*Problem details:*
Every line from the one that contains "Hf<sub>2</sub>N<sub>2</sub>IBr, sheet by" to the end of the material below should be output exactly, with both ends included and nothing else.
· · · ·
Computed values

With transition-state theory on r2SCAN+rVV10 (no better than guessing on published processes), we obtain for the initial uptake of tricarbonyl(trimethylenemethane)ruthenium after the inhibitor N,N-dimethylaniline (100 Pa; a full layer wherever it stays) on pristine Ru(0001) against a methylated amorphous SiO₂ model of SiOCH bearing 2.8 Si-CH₃ and 1.4 OH groups per nm² (precursor gas at 10 Pa) (remark: this method missed its lab check on sticking probabilities; first steps on ideal surfaces, not a film's selectivity; one patch of a glass that a learned potential made; the limits are for a further step that takes 1 s or no time; the slab may have a lower form; this approach missed its lab check on selectivity; uptake on Ru(0001) is rough; uptake on SiOCH may be too low) a lower limit of log10 of the uptake rate on Ru(0001) over that on SiOCH (250 °C) of -1.5, a lower limit of log10 of the uptake rate on Ru(0001) over that on SiOCH (350 °C) of -1.4, a upper limit of log10 of the uptake rate on Ru(0001) over that on SiOCH (250 °C) of -0.1 and a upper limit of log10 of the uptake rate on Ru(0001) over that on SiOCH (350 °C) of 2.0.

Calculations on Cr8FeMg3O16 (P1) with r²SCAN+U shifted to the HSE06 gap yield an onset of direct absorption at 1 per μm of 3.27 eV, a theoretical onset above band gap of 0.03 eV, an onset of direct absorption at 10 per μm of 4.55 eV, a direct absorption at 589 nm of 0.00 per μm and an efficiency of an ideal solar cell 0.5 μm thick by direct absorption of 2.3 %.
Calculations on AgGdRbTe3 (Cmcm) with r²SCAN+rVV10 yield an energy of formation of -1.06 eV per atom.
trigonal CdZnS<sub>2</sub> [P3m1, No. 156], -3.6% strain applied along the [0001] axis by LDA => ΔE vs. the undeformed cell 8.225 meV per atom, uniaxial stress σ (positive in tension) -3.290 GPa
Zn4CdSeTe4 [P4mm] by GGA-PBE => density of states N(E) averaged over approximately E<sub>F</sub> ± 0.2 eV 0.351 states/eV per atom
rhombohedral KNbO3 [R3m], +0.5% uniaxial strain along [11-20] by GGA-PBE => electron effective mass 0.71 mₑ
InSe, sheet by GGA-PBEsol => electron affinity (EA) 4.36 eV
tetragonal LuBiTi<sub>2</sub>O<sub>6</sub> [P4/mmm, No. 123], at p = 4 GPa by LDA => volume 11.2 Å³ per atom
cubic Na<sub>2</sub>LiCrF<sub>6</sub> [Fm-3m, No. 225] by r²SCAN => net magnetization 0.30 μB per atom
Cd2SnMgO4 [P4mm] by r²SCAN => volume 14.4 Å³ per atom
CoTiSn [P63/mmc] by PET-OMat-S (machine-learned potential) => volume 15.7 Å³ per atom [lab value: CoTiSn (F-43m): volume = 17.97 Å³/atom (diffraction)]
Ag6STeBr2 [C2] by GGA-PBE => mean bond length between the Br site and its 4 nearest neighbours 2.889 Å
Sn3N4 [P31c] by GGA-PBEsol => formation energy from the elements 0.23 eV/atom
MnFe2 [P-3m1], +1.5% biaxial strain in the (0001) plane by MACE-MPA-0 (machine-learned potential) => volume 11.4 Å³ per atom
rhombohedral AgMnO<sub>2</sub> [R-3m, No. 166] by PET-OMat-S (machine-learned potential) (remark: doubtful: it relaxed to a cell whose proportions differ from the given one's by over 8%) => volume 13.0 Å³ per atom
Hf<sub>2</sub>N<sub>2</sub>IBr, sheet by HSE06@PBE (remark: doubtful) => electron affinity (EA) 3.93 eV
FePtNi6 [Pmm2] by PET-OMat-S (machine-learned potential) => lowest optical phonon frequency at Γ (imaginary shown as negative) 116.5 cm-1
monoclinic YSc<sub>4</sub>InN<sub>6</sub> [Cm, No. 8] by r²SCAN => lowest optical phonon frequency at Γ (imaginary shown as negative) 122.1 cm-1, ⟨ε<sub>∞</sub>⟩ 8.773, isotropically averaged refractive index n(λ → ∞) 2.962
rhombohedral HfNCl [R-3m, No. 166], +0.8% equibiaxial strain in (0001) by PBE+D3(BJ) => strain perpendicular to the (0001) plane -0.592 %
· · · ·
*Written response:*
Hf<sub>2</sub>N<sub>2</sub>IBr, sheet by HSE06@PBE (remark: doubtful) => electron affinity (EA) 3.93 eV
FePtNi6 [Pmm2] by PET-OMat-S (machine-learned potential) => lowest optical phonon frequency at Γ (imaginary shown as negative) 116.5 cm-1
monoclinic YSc<sub>4</sub>InN<sub>6</sub> [Cm, No. 8] by r²SCAN => lowest optical phonon frequency at Γ (imaginary shown as negative) 122.1 cm-1, ⟨ε<sub>∞</sub>⟩ 8.773, isotropically averaged refractive index n(λ → ∞) 2.962
rhombohedral HfNCl [R-3m, No. 166], +0.8% equibiaxial strain in (0001) by PBE+D3(BJ) => strain perpendicular to the (0001) plane -0.592 %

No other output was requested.